▸ What the exercise asks:
Reproduce the entries shown below only from the line with "CaVO2 (No. 12)" down to the line with "CuCoRhF6 (No. 149), all", keeping both end lines and copying each one exactly.

▸ Records for this task:
[Start of section]
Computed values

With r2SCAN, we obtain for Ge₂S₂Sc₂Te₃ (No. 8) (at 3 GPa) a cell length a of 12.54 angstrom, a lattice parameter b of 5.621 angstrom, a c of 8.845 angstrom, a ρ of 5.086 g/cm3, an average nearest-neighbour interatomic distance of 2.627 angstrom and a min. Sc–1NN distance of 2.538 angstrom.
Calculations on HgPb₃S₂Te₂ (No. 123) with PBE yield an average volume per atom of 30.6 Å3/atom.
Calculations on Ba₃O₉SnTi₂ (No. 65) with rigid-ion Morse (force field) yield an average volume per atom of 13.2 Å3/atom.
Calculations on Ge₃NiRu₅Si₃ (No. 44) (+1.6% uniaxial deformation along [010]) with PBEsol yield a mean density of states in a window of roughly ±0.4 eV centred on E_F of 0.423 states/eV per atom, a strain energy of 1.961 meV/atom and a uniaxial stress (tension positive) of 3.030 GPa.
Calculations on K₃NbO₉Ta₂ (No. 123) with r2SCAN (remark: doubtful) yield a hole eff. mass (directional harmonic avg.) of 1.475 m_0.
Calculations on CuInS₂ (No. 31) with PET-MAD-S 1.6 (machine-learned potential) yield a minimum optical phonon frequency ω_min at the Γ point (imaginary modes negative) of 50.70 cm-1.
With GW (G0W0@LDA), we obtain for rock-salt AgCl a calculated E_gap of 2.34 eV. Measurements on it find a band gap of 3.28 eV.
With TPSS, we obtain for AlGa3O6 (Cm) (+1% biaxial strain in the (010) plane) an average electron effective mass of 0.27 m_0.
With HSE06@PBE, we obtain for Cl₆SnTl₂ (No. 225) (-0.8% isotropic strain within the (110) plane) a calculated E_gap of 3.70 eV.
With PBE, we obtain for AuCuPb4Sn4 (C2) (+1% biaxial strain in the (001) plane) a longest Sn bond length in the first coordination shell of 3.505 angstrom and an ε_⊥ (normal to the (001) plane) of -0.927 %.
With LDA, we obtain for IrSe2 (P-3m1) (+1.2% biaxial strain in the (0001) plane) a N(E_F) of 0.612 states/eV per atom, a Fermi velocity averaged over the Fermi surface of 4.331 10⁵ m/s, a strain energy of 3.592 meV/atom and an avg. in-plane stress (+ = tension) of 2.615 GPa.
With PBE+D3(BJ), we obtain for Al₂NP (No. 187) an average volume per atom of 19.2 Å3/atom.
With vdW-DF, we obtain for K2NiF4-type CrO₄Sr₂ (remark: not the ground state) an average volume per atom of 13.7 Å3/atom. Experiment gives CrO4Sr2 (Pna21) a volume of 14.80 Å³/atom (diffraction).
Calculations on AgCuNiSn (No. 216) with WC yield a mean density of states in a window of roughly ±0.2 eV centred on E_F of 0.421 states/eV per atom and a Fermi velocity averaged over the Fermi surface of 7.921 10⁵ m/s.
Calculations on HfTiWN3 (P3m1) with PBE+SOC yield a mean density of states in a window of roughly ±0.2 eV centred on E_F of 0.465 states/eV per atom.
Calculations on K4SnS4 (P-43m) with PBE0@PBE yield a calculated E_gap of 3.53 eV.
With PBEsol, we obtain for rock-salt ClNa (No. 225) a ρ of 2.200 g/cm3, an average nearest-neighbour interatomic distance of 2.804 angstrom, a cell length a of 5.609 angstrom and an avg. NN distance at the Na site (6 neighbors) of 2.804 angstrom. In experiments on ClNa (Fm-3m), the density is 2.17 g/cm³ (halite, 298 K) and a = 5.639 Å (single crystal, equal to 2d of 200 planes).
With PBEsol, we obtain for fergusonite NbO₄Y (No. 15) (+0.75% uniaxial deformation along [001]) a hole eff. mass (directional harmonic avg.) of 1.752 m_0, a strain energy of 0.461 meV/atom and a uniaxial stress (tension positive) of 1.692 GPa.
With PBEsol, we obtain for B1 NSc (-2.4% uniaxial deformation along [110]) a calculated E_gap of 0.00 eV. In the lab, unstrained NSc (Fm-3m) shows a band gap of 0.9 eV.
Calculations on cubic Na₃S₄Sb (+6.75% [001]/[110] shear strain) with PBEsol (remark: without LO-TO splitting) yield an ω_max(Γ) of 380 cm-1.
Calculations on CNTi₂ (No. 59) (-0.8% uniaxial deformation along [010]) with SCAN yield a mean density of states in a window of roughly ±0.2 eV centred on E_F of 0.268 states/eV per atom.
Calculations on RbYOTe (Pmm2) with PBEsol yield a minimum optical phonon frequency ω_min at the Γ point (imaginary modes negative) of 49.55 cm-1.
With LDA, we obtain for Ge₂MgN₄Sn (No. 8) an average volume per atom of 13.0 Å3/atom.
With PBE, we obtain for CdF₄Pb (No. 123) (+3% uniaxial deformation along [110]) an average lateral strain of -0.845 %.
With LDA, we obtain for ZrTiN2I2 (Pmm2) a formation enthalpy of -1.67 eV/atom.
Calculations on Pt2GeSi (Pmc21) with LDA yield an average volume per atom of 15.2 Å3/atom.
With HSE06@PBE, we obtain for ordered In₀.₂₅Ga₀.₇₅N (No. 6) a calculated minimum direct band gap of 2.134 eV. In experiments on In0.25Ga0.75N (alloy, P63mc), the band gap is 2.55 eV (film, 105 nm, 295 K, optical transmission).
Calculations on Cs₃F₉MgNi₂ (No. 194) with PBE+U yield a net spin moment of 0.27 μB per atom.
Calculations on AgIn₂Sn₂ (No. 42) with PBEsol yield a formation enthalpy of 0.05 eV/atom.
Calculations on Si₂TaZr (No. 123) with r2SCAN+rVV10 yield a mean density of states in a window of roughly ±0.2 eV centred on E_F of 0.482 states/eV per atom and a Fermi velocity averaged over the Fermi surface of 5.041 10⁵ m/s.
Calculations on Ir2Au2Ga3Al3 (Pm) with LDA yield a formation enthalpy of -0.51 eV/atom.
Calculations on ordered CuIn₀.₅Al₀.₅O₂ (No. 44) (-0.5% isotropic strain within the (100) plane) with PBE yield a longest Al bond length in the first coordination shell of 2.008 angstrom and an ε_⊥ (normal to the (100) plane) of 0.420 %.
[End of section]
[Start of section]
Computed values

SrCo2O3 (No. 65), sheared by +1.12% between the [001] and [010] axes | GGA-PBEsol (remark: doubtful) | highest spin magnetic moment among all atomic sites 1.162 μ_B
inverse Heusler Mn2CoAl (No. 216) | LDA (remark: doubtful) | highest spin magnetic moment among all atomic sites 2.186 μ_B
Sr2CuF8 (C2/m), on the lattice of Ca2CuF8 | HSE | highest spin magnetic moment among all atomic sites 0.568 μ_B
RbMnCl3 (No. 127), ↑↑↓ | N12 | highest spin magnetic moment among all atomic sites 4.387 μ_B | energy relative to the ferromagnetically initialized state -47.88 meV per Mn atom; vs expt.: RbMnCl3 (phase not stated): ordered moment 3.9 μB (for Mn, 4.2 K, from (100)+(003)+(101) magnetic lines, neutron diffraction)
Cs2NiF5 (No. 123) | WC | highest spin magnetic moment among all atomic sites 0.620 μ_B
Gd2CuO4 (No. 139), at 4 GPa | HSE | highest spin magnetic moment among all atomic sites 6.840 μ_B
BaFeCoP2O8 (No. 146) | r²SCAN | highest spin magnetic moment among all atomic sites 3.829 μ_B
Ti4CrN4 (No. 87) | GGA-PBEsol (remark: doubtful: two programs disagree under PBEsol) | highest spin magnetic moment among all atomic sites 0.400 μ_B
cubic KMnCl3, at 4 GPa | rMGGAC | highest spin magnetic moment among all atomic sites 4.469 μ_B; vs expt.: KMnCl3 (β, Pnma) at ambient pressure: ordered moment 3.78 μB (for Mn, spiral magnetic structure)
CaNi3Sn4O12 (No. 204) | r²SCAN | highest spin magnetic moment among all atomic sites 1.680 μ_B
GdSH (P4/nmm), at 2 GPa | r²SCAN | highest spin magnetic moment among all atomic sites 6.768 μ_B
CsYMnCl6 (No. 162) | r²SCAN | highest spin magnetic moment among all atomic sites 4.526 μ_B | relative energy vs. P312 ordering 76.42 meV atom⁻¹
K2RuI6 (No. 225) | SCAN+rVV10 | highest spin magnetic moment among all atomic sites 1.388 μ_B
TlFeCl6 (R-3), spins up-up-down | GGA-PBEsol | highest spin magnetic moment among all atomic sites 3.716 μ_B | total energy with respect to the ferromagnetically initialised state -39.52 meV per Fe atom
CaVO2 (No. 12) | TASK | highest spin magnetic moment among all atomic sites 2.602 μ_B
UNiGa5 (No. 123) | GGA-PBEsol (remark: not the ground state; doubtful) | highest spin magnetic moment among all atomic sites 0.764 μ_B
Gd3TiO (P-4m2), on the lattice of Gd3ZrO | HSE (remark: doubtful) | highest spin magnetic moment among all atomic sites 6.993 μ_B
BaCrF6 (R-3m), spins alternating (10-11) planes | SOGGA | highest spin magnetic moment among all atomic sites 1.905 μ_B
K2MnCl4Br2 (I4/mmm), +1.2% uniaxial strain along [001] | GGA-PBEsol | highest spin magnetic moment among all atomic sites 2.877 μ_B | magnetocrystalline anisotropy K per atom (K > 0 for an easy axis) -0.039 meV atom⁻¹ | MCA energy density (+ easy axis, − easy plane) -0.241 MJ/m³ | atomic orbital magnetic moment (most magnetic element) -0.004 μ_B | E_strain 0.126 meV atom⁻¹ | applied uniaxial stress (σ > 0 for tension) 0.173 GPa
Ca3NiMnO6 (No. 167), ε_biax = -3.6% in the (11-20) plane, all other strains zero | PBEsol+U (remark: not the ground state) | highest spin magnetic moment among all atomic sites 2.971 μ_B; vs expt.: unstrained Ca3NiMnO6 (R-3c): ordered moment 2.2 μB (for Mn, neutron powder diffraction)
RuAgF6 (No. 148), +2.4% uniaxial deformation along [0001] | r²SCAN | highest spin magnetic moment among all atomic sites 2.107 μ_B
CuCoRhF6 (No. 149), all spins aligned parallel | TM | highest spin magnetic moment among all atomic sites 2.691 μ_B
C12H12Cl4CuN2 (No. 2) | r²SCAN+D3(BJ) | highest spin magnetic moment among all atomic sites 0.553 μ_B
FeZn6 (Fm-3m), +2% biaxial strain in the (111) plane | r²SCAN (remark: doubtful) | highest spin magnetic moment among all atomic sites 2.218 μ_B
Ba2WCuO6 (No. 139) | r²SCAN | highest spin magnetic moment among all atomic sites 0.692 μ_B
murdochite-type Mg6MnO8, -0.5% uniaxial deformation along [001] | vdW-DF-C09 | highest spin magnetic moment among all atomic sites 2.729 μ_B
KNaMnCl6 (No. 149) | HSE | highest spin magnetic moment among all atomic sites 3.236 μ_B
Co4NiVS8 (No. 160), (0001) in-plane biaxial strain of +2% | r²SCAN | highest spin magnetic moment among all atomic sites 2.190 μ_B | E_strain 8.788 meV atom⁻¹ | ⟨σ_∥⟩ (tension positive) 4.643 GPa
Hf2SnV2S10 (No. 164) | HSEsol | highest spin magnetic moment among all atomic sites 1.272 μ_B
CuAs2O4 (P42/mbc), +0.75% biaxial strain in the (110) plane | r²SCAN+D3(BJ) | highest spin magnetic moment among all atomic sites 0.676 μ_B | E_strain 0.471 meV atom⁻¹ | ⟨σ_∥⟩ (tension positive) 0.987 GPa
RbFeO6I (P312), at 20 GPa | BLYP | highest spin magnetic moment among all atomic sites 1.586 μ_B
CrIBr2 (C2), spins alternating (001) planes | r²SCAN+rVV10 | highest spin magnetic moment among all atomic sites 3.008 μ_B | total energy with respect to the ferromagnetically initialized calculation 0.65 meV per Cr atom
[End of section]
[Start of section]
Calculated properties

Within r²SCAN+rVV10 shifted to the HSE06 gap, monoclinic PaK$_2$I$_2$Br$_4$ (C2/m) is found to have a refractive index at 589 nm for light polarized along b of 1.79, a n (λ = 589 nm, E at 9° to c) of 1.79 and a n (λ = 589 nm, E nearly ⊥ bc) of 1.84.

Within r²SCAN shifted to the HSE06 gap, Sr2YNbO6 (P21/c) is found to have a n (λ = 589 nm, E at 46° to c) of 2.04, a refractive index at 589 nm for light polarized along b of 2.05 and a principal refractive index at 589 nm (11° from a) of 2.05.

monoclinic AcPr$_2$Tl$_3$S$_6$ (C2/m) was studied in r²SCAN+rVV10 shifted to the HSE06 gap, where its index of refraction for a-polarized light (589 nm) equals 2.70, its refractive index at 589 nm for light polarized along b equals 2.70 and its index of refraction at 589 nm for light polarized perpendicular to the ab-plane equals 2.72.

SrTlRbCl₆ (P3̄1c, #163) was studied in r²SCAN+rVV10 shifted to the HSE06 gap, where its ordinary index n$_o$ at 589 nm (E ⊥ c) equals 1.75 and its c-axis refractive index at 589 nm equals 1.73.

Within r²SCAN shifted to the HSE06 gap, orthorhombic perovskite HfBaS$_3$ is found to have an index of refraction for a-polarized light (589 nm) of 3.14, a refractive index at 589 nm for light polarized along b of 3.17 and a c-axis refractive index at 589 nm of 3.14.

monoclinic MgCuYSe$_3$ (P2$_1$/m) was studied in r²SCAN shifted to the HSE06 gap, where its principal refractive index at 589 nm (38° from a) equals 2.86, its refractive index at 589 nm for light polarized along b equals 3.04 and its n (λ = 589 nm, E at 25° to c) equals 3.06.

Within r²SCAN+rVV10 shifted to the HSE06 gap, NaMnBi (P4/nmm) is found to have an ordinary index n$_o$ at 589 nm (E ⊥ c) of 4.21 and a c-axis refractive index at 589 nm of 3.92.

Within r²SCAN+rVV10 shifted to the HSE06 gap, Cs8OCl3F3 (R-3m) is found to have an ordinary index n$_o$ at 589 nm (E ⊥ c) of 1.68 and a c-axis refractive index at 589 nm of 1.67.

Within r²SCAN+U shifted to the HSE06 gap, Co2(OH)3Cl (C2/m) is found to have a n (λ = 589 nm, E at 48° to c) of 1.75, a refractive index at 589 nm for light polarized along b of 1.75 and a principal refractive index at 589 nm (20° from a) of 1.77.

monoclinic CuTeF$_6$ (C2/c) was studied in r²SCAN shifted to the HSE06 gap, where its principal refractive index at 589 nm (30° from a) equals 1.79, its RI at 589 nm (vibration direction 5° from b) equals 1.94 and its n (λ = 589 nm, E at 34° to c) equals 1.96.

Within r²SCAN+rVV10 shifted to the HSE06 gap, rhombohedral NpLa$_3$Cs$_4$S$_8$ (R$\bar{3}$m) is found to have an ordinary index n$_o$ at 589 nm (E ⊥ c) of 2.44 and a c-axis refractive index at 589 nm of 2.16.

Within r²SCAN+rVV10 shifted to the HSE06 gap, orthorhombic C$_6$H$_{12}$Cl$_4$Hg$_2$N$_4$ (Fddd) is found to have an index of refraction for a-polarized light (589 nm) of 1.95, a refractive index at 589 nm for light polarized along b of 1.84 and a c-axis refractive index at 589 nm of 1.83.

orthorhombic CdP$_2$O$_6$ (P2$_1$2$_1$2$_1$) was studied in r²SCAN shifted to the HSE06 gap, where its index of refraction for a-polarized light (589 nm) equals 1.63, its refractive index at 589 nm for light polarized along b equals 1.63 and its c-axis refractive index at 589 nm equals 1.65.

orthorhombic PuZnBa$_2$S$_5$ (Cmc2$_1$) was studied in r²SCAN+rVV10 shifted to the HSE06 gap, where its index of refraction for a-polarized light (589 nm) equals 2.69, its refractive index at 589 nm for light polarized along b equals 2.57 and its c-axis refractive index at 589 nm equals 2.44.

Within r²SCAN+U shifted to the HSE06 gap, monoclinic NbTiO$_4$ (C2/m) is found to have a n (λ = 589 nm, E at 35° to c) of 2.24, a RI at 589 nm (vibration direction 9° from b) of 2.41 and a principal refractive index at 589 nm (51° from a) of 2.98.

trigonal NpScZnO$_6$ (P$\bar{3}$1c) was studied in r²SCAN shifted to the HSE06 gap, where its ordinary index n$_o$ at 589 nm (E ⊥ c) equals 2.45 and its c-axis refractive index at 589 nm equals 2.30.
[End of section]
▸ Response to the task:
CaVO2 (No. 12) | TASK | highest spin magnetic moment among all atomic sites 2.602 μ_B
UNiGa5 (No. 123) | GGA-PBEsol (remark: not the ground state; doubtful) | highest spin magnetic moment among all atomic sites 0.764 μ_B
Gd3TiO (P-4m2), on the lattice of Gd3ZrO | HSE (remark: doubtful) | highest spin magnetic moment among all atomic sites 6.993 μ_B
BaCrF6 (R-3m), spins alternating (10-11) planes | SOGGA | highest spin magnetic moment among all atomic sites 1.905 μ_B
K2MnCl4Br2 (I4/mmm), +1.2% uniaxial strain along [001] | GGA-PBEsol | highest spin magnetic moment among all atomic sites 2.877 μ_B | magnetocrystalline anisotropy K per atom (K > 0 for an easy axis) -0.039 meV atom⁻¹ | MCA energy density (+ easy axis, − easy plane) -0.241 MJ/m³ | atomic orbital magnetic moment (most magnetic element) -0.004 μ_B | E_strain 0.126 meV atom⁻¹ | applied uniaxial stress (σ > 0 for tension) 0.173 GPa
Ca3NiMnO6 (No. 167), ε_biax = -3.6% in the (11-20) plane, all other strains zero | PBEsol+U (remark: not the ground state) | highest spin magnetic moment among all atomic sites 2.971 μ_B; vs expt.: unstrained Ca3NiMnO6 (R-3c): ordered moment 2.2 μB (for Mn, neutron powder diffraction)
RuAgF6 (No. 148), +2.4% uniaxial deformation along [0001] | r²SCAN | highest spin magnetic moment among all atomic sites 2.107 μ_B
CuCoRhF6 (No. 149), all spins aligned parallel | TM | highest spin magnetic moment among all atomic sites 2.691 μ_B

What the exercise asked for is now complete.